Thursday, May 05, 2005

Freedom of the Press

Well, yes, we have a free press -- much good it does us, though, when reporters don't do their jobs, for whatever reason.

Bob Herbert's column in the NYTimes today is about what those of us who have been following the Iraqi War on the blogs -- and no, not on the 101 Fighting Keyboarders' Blogs, either -- have known for some time now: the abuse of Iraqi soldiers and citizens by some of our soldiers is out of hand: this is documented, among other things, in photographs, and those photographs have not been given play by the mainstream media. That is to say, mainstream reporters have ignored them: deliberately.

Aidan Delgado is working to get the truth out.

His goal, he said, is to convince his listeners that the abuse of innocent Iraqis by the American military is not limited to "a few bad apples," as the military would like the public to believe. "At what point," he asked, "does a series of 'isolated incidents' become a pattern of intolerable behavior?"

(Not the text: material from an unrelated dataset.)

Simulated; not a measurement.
{"formula": "Cd4Te3S", "space_group": "Pmm2", "property": "point defect", "of": {"defect": "Li on Cd's site", "site": ["Cd", "1b", 0, 0.5, 0.0561]}, "method": {"name": "DD-RSH-CAM supercell at one k-point, with the atoms held where r²SCAN+rVV10 left them after a search in PBEsol, and corrected for its size", "program": "VASP 6.6.1, with our DFT code for the band gap and the permittivities, and pydefect 0.10.1 for the correction", "known_error": "Four deep acceptors' levels were 0.4 to 1.2 eV deeper than measured."}, "notes": ["Only the nearest neighbours are listed, so longer bonds may be left out.", "The remaining notes are on the crystal's structure and ground state.", "Without spin–orbit coupling, a narrow gap in r²SCAN+rVV10 of a compound of Sb, Te, Hg or Tl can be too wide as well as too narrow.", "With spin–orbit coupling a gap in r²SCAN+rVV10 is usually too narrow, so it needn't be nearer the real one than the gap without."], "caution": "The crystal's structure or ground state is in some doubt; see the notes after the results.", "values": {"host_band_gap_eV": 1.7, "stable_charges": [0, -1], "transition_levels": [{"charges": "0/-1", "above_valence_band_eV": 0.12, "below_conduction_band_eV": 1.58}]}, "structure": {"cell": {"a": 4.493, "b": 9.017, "c": 6.305}, "sites": [["Cd", "1a", 0, 0, 0], ["Cd", "1b", 0, 0.5, 0.0561], ["Cd", "2h", 0.5, 0.2697, 0.4989], ["Te", "1c", 0.5, 0, 0.2673], ["Te", "2g", 0, 0.2628, 0.7653], ["S", "1d", 0.5, 0.5, 0.2623]], "relaxed_in": "r²SCAN+rVV10", "starting_structure": "a calculated one, made by putting other elements into a structure from the Materials Project or the Crystallography Open Database and relaxing it with the learned potential PET-OMat"}, "ground_state": {"method": "r²SCAN+rVV10", "program": "our DFT code", "energy_above_hull_meV_per_atom": 21, "magnetic_order": "none"}, "notes_on_the_results": {"notes": ["Charges from +1 to −1 were calculated, in a supercell of 48 atoms whose images lie 11.0 Å apart. There, at one mean-value k-point, away from Γ, VASP relaxed twelve defect structures with PBEsol, and then, with r²SCAN+rVV10, the best at each charge that the defect held. A relaxation stops, often at its first step in the second functional, once it is predicted to gain under 4 meV more in the first or 8 meV in the second, and that gain is counted. One that runs out of steps may have up to 50 meV left. The size correction (after Kumagai and Oba) uses a static permittivity of 10.3 to 10.6 by axis. Of three sites it is on the one that is lowest at a charge of −1, by 0.17 and 0.33 eV in PBEsol. Its other charges were started only there, and on another site its levels may differ.", "VASP then ran DD-RSH-CAM on three of the defect's structures and on the perfect cell, with the atoms held. Those are the states that were stable in r²SCAN or might become so, and the hybrid hasn't tested any other charge. The valence-band top is the perfect cell's highest level, moved by r²SCAN's step from its k-point to the true top, and the gap of 1.7 eV is DD-RSH-CAM's by our DFT code. These values leave out spin–orbit coupling, which narrows the ground state's gap by 0.18 eV. DD-RSH-CAM's share of exact exchange falls from 100% at short range to 14% at long range, which is the inverse of the crystal's electronic permittivity, and is half way between at 0.4 Å.", "As the Fermi level rises through the gap, the defect's charge goes from 0 to −1. (0/−1) lies 0.12 eV above the valence-band top and 1.58 eV below the conduction-band bottom. No positive state was found to be stable in the gap.", "Counting from the valence-band top, the study from r²SCAN+rVV10's energies, in HSE06's gap of 1.3 eV, has (0/−1) shallow, about 0.044 eV from the valence-band top by a hydrogen-like model.", "At a charge of −1, it has 2 S at 2.54 Å and 2 Te at 2.78 Å, where Cd had 2 S at 2.60 Å and 2 Te at 2.82 Å. At a charge of 0, with one unpaired electron and 67% of the atoms' spin on two Te, it has 2 S at 2.42 Å and 2 Te at 2.91 Å, where Cd had 2 S at 2.60 Å and 2 Te at 2.82 Å, and lies 0.5 Å off the site.", "The remaining notes are on the crystal's structure and ground state.", "Another structure of this formula, one from Alexandria in space group Pmn2_1, lies 7 meV per atom below the crystal."]}, "run_times": {"this_property": ["Our DFT code, r²SCAN DFPT permittivity and Born charges with their ground state (8 atoms, 96 k-points, 350-point k-mesh for the density and further k-points of its own for the field's response): 3.5 min on 4 vCPUs (AMD EPYC 9R45).", "Our DFT code, RPA@r²SCAN dielectric matrix at one q-point with its ground state (8 atoms, 2 k-points, 1,066 empty bands, 150 eV screening cutoff): 25 s on 16 vCPUs (AMD EPYC).", "Our DFT code, DD-RSH-CAM single point (8 atoms, 72 k-points): 2.2 min on 16 vCPUs (AMD EPYC).", "Our DFT code, r²SCAN single point, 2 runs (8 atoms): 12 s (140 k-points) and 21 s (36 k-points) on 4 vCPUs (AMD EPYC).", "Our DFT code, r²SCAN single point with band energies, 4 runs (8 atoms): from 11 s (96 k-points, bands at 4 k-points) to 65 s (96 k-points, bands at 108 k-points) on 4 vCPUs, summing to 2.3 min.", "Our DFT code, HSE06 single point (8 atoms, 72 k-points): 81 s on 16 vCPUs (AMD EPYC).", "Our DFT code, r²SCAN DFPT Γ-point phonons, permittivity and Born charges with their ground state (8 atoms, 96 k-points, 350-point k-mesh for the density and further k-points of its own for the field's response): 9.9 min on 4 vCPUs (Intel Xeon Platinum 8488C).", "pydefect, finite-size charge corrections, 15 runs: 2 to 4 s each on 4 vCPUs (AMD EPYC), summing to 36 s.", "Its runs, timed or not, include those on the perfect crystal, and the semilocal search for the defect's structures."]}}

The public at large and especially the many soldiers who have behaved honorably in Iraq deserve an honest answer to that question. It took many long years for the military to repair its reputation after Vietnam. Mr. Delgado's complaints and the entire conduct of this wretched war should be thoroughly investigated.

1 comment:

zelda1 said...

I like to think that our military is honorable, that the men and women doing the president's bidding are going to treat the Iraqi prisoners humainly and that the civilians will be protected. Unfortuantely, I have read about the people who live in war zones and how they are eventually seen as a burden and then as less than human. It has to do with the psychology of the soldier being far from home and missing his family thereby holding a grudge and eventually he sees those he is sent there to protect as the ones keeping him away from his own life. Then there is the group rape mentality where they are all together and one sees or does something that the others feel they have to follow suit. It's almost like the way that slave holders dehumanize the slaves so they could justify their treatment and keeping them in bondage. Where slavery corrupted the family, religion, morals, and all of the other characteristics of good in both the master and the slave, I believe war corrupts. A normally decent individual goes to battle and soon, he or she sees everyone in that particular society as the enemy and their life as having little worth. How else could they kill their enemy? And just like Vietnam, the press is keeping the people here in the United States safe from the horrors that are going over there because if we knew, we might protest louder and with more vigor those things that we are already really pissed off about. Namely sending our troops to fight a war so that the stupid bushwackers can get more oil, revenge, and have a name in history as being a really good, good ole boy.